* **What to work on**: Sort through the entries below and pull out lines containing the word "stress".
== Material for the task
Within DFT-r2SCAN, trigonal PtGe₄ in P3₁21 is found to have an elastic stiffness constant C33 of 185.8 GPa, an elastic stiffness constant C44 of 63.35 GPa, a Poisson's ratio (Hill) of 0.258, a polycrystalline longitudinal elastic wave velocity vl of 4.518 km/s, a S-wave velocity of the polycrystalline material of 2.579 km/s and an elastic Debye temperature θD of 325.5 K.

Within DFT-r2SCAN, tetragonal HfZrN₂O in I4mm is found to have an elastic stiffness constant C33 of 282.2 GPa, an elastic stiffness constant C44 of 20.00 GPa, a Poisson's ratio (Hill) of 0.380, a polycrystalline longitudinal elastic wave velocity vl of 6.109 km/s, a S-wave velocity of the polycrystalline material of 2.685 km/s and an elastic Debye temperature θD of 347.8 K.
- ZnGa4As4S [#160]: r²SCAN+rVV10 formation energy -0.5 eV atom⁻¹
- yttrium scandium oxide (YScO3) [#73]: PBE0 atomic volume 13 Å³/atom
====
== Material for the task
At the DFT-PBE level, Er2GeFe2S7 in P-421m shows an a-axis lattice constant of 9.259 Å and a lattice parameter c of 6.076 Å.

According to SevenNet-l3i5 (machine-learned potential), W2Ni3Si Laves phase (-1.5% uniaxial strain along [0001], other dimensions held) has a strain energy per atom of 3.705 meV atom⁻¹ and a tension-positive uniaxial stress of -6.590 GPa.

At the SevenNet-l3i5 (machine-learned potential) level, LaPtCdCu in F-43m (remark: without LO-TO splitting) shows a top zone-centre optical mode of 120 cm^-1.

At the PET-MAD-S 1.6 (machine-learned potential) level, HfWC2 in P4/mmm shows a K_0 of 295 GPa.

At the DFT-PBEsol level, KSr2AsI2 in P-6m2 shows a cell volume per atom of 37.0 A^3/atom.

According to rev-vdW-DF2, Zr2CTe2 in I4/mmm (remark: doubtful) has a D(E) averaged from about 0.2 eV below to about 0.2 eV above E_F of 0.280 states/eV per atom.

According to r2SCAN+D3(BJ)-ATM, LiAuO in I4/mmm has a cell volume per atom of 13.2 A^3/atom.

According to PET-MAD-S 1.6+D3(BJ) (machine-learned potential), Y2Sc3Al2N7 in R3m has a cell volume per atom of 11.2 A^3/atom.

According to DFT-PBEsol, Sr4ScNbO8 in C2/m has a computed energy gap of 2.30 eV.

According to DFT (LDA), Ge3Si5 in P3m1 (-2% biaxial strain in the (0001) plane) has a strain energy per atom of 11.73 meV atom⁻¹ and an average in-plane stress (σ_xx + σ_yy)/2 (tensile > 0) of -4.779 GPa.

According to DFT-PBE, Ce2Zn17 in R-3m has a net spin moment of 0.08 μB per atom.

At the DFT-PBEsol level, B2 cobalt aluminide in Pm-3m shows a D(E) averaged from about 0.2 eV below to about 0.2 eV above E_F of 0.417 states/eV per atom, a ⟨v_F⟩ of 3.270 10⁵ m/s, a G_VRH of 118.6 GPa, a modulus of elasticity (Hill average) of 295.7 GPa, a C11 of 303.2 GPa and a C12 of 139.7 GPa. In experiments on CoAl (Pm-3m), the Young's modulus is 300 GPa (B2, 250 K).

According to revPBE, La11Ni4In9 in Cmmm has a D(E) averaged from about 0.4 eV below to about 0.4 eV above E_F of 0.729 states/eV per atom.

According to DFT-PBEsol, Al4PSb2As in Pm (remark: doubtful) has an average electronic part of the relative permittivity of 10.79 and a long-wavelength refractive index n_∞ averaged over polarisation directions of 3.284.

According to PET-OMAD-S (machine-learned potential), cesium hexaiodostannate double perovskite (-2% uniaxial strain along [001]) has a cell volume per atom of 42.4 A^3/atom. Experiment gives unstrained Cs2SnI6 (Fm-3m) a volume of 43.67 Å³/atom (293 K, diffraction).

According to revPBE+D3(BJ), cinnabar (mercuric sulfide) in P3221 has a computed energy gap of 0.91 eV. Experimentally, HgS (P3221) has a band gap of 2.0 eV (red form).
====
* **Solution for this task**:
According to SevenNet-l3i5 (machine-learned potential), W2Ni3Si Laves phase (-1.5% uniaxial strain along [0001], other dimensions held) has a strain energy per atom of 3.705 meV atom⁻¹ and a tension-positive uniaxial stress of -6.590 GPa.
According to DFT (LDA), Ge3Si5 in P3m1 (-2% biaxial strain in the (0001) plane) has a strain energy per atom of 11.73 meV atom⁻¹ and an average in-plane stress (σ_xx + σ_yy)/2 (tensile > 0) of -4.779 GPa.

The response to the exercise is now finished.